While Arena of Valor [Free] is bigger than sliced bread in Asian territories, the game hasn’t yet made a similar massive impact on the Western market. You could point your finger at a lot of reasons for this, but the one I find the most reasonable is the stigma towards mobile games from people who would likely really enjoy AoV if they just gave it a try. In Asian countries, hardcore gamers don’t have any problem playing games on their phone, which isn’t really the case here. This week, an insider at Tencent let us in on plans to turn that perception around with a global mobile esports strategy that aims to put mobile esports on par with esports on any other platform.
At the highest level, Arena of Valor is having an LA-based tournament which is going to kick off with over $500,000 in prize money, and while the Arena of Valor International Championship typically has been held in southeast Asia, that isn’t always going to be the case. It sounds like they’re going to rotate where this massive event is being held, sort of like the way Blizzard handles their Hearthstone [Free] events.
In North America specifically, we are going to have the Arena of Valor World Cup which sounds like it’s going to be the North American counterpart to the other large events Tencent has done.
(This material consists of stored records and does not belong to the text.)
Crystal record: Co2AlGe2 (P-3m1)

This crystal was built from Co2AlSi2 (P-3m1) by replacing Si by Ge.

The geometry is from r2SCAN (our DFT code, 500 eV cutoff) under symmetry constraints. Values from the hybrid HSE06 (our DFT code) follow a separate relaxation.

Computing times, on virtual CPUs of a shared AMD EPYC server
Method | k-points | One run
r2SCAN (our DFT code) | 11×11×8 | 40 s on 1 CPU
OFR2 (VASP) | 11×11×8 | not given
rSCAN (GPAW) | 11×11×8 | not given
HSE06 (our DFT code) | 9×9×7 | 46 s on 4 CPUs
RPA@r2SCAN (VASP) | n/a | not given
One run is the wall time to compute the 5-atom cell from scratch, at fixed geometry with those k-points, plus any analysis of its bands, orbitals and charges, which differs between methods. The RPA's time for a cell covers about twenty starts of its program, on the primitive cell and several k-meshes, which count as one run.

The properties listed below are for a state with no moment on Co. The plasma energy is the unscreened one, from the bands' slopes on the Fermi surface, which was sampled on a fine grid of its own, and not on the k-mesh. It is not the plasmon's energy, which is shifted by transitions between bands. Among metals that have been measured, Drude fits to optical data mostly come within 10% of such values for simple and noble metals. They are up to about 40% lower for transition metals and their compounds, and lower still for strongly correlated ones. The mean over directions is a root mean square. The resistivity is only the part that phonons cause in a perfect, ordered crystal, by the Boltzmann equation with harmonic phonons and no thermal expansion. In tests, half of 74 compounds measured 1.1 to 2 times r2SCAN's value, or 1.2 to 2.1 times PBEsol's, in part from their defects. A quarter measured more, carbides often several times as much, and a few about a third less than was computed. The mean over directions is the inverse of the mean conductivity, and is near a polycrystal's value. HSE06 tends to make a metal's bands too wide and its moments too large, so a GGA is often nearer to measurement.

Pro esports teams are already endorsing and planning on participating in the World Cup like Team Liquid and other recognizable names.
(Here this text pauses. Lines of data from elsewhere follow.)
AlVNb2O8 (Cm)

This crystal was derived from AlNbO4 (C2/m) by replacing 50% of the Al by V in an ordered pattern.

The geometry is from r2SCAN (VASP, 520 eV cutoff) under symmetry constraints. Single-point runs followed with G0W0@HSE06 (VASP). Values from PBEsol (VASP) follow a separate relaxation.

Computing times, on virtual CPUs of a shared Intel Xeon server
Method | k-points | One run
r2SCAN (VASP) | 8×8×5 | not given
r2SCAN (GPAW) | 8×8×5 | 35 min on 8 CPUs
PBEsol (VASP) | 8×8×5 | not given
mBJ (VASP) | 8×8×5 | not given
MVS (VASP) | 8×8×5 | not given
HSE06 (VASP) | 3×3×2 | not given
G0W0@HSE06 (VASP) | 4×4×2 | not given
evGW0@r2SCAN (VASP) | 4×4×2 | not given
PBEsol+DMFT (w2dynamics) | 10×10×6 | not given
One run is the wall time to compute the 12-atom cell from scratch, at fixed geometry with those k-points, plus any analysis of its bands, orbitals and charges, which differs between methods. Semilocal runs correct the energies, forces and stresses of HSE06 (VASP) for a coarse k-mesh, and a single run's time leaves them out. DMFT's k-points and times are for primitive cells, which can have fewer atoms, and one run covers its bands and all the iterations of its loop.

The G0W0@HSE06 gap is rough, as its basis and k-mesh aren't fully converged. The spins were started parallel, and another order may lie lower.

Property | Method and value
Band gap (eV) | r2SCAN gives 0.65, G0W0@HSE06 gives 3.05, PBEsol gives 0.00
Formation energy (eV/atom) | r2SCAN gives −3.004, PBEsol gives −2.770
Spin moment per atom (μB) | r2SCAN gives 0.17, PBEsol gives 0.17
Volume per atom (Å³) | r2SCAN gives 12.26, PBEsol gives 12.12

In r2SCAN the valence edge is mainly V d; the conduction edge is mainly V d. The self-consistent evGW0@r2SCAN in the program VASP gives a band gap of 2.22 eV. Dynamical mean-field theory (PBEsol+DMFT in w2dynamics; U = 5.8 eV and J = 0.64 eV on V d; a static U of 8 eV on O p) describes the paramagnet at 600 K. Such results depend on U and J. The paramagnet is an insulator, but the Monte Carlo doesn't settle the size of its gap. It has unscreened d moments of up to 1.9 μB.

At 0 K, the machine-learned potential PET-OMat-S finds no imaginary vibration at the zone centre. Its r2SCAN energy of mixing from AlNbO4 and VNbO4 in the C2/m structure is +8 meV/atom.

The crystal is monoclinic, Cm (No. 8), with a = 12.372 Å, b = 3.792 Å, c = 6.582 Å, β = 107.7°. Its sites are O 2a (0.0522, 0, 0.364), 2a (0.9421, 0, 0.641), 2a (0.1394, 0, 0.014), 2a (0.8577, 0, 0.976), 2a (0.2633, 0, 0.652), 2a (0.7448, 0, 0.369), 2a (0.3633, 0, 0.294), 2a (0.6415, 0, 0.698); V 2a (0.2003, 0, 0.318); Al 2a (0.7995, 0, 0.685); Nb 2a (0.1018, 0, 0.727), 2a (0.8941, 0, 0.262).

These massive events are intended to be the top of the competitive Arena of Valor pyramid, with many regional and smaller North American tournaments bringing lower-level players into the competitive fold. Tencent is hoping collegiate tournaments spread across the country will bring loads more players into the mobile esports fold as they make the stunning realization that the phone they carry in their pocket is capable of providing a hardcore gaming experience for free.
Will it all work? Who knows! I’m just happy a company with the resources of Tencent is building internal teams to tackle both esports as well as the perception of mobile esports in the North American (and larger global) markets.